Investment News | 20 June 2023
Public consultation held on Friar Gate Goods Yard plans
A public consultation has taken place to get feedback on plans to transform Derby’s historic Friar Gate Goods Yard.
Last month, it was announced that Wavensmere Homes had been appointed by the site’s owner, Clowes Developments, to move forward with plans for a residential-led scheme.
As part of the public consultation, which closed on Monday, new visuals were released to show how new life could be breathed into the derelict site.
James Dickens, managing director of Wavensmere Homes, which is currently delivering the £175 million Nightingale Quarter residential scheme, said: “We are very pleased with how quickly our design team has worked to create the inspiring visuals for how Friar Gate Goods Yard could be reanimated.
“Our plans are commercially viable, while maximising the amount of new public open space, and investing millions into saving the two badly fire-damaged 150-year-old listed buildings.”
Under Wavensmere’s proposals, the landmark site could be transformed into 274 houses and apartments, alongside the restoration of the Grade II listed Bonded Warehouse and Engine House to create potential health and fitness space, a restaurant/café, a flexible office space, and other amenities.
The plans also include new areas of public open space, including play spaces and pocket parks.
A new multi-purpose public realm and community space is also proposed for the area adjacent to Friar Gate Bridge, with retention of some of the original railway arch facades.
New vehicular, pedestrian and cycle access would be created at various points around the site, from Uttoxeter New Road, Great Northern Way, and Friar Gate, with the Mick Mack cycling route also extended.

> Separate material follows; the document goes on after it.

non-crystalline SiO2 with 4.1 surface OH groups per square nanometer, reaction O-H* + HfCp2Me2 → O-Hf(C5H5)2Me* + CH4 (HfCp2Me2 = bis(cyclopentadienyl)dimethylhafnium) at a full inhibitor layer of butylphosphonic acid (bound by BuPO3H2 + OH* → PC4H10O3* + H2O; 3.4 per nm²), less one molecule per cell,, supercell area 1.45 nm², p_gas = 10 Pa; transition-state theory on optB88-vdW//r2SCAN+rVV10 (remark: not checked against measurements; a higher saddle may lie on the way; one patch of a glass that a learned potential made; the slab has a lower form; with estimated vibrations); log10 of the surface reaction rate constant relative to the adsorbed state, k in s⁻¹, T = 250 °C 3.3
amorphous Si3N4 surface with 4.3 NH2 nm⁻² and 4.3 NH nm⁻², reaction N-H* + Ru(PhEt)(Et-chd) → N-Ru(Et-chd)(PhEt·H)* (Ru(PhEt)(Et-chd) = (1-ethyl-1,4-cyclohexadiene)(ethylbenzene)ruthenium), supercell area 1.16 nm², p_gas = 10 Pa; transition-state theory on optB88-vdW//r2SCAN+rVV10 (remark: r2SCAN+rVV10 missed its lab check on sticking probabilities; a lower path may exist; crowded by its periodic images; its edge-sharing tetrahedra may be unusually reactive; one patch of a glass that a learned potential made; the adsorbed and transition states count from slightly different forms of the surface; the reference surface relaxed to a lower form; the slab has a lower form; with estimated vibrations); log10 of the surface reaction rate constant relative to the adsorbed state, k in s⁻¹, T = 250 °C -5.4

Friar Gate Goods Yard has been in the ownership of the Clowes family for 40 years, with a number of options for redevelopment proposed but not progressed, due to heritage constraints and commercial viability.
Now that the public consultation closed, Wavensmere Homes and Clowes Developments will use responses to help it submit a commercially viable planning application to Derby City Council this summer.
Friar Gate Goods Yard was intended as the main goods depot for the Great Northern Railway line, to handle coal, livestock, timber, and metals.
Designed in 1870, and entering operation in 1878, the Bonded Warehouse building contained extensive warehouse space and offices.
It was used as a store for the US Army during the Second World War, housing ammunition and other supplies.
The Engine House once supplied power to the hydraulic lifts and capstans at the Bonded Warehouse.
The site first became derelict in 1967, and overtime became overgrown and fell into a poor state of repair.
An arson attack took place at the Goods Yard in 2020, which exposed the whole inner steel structure of the two historic buildings.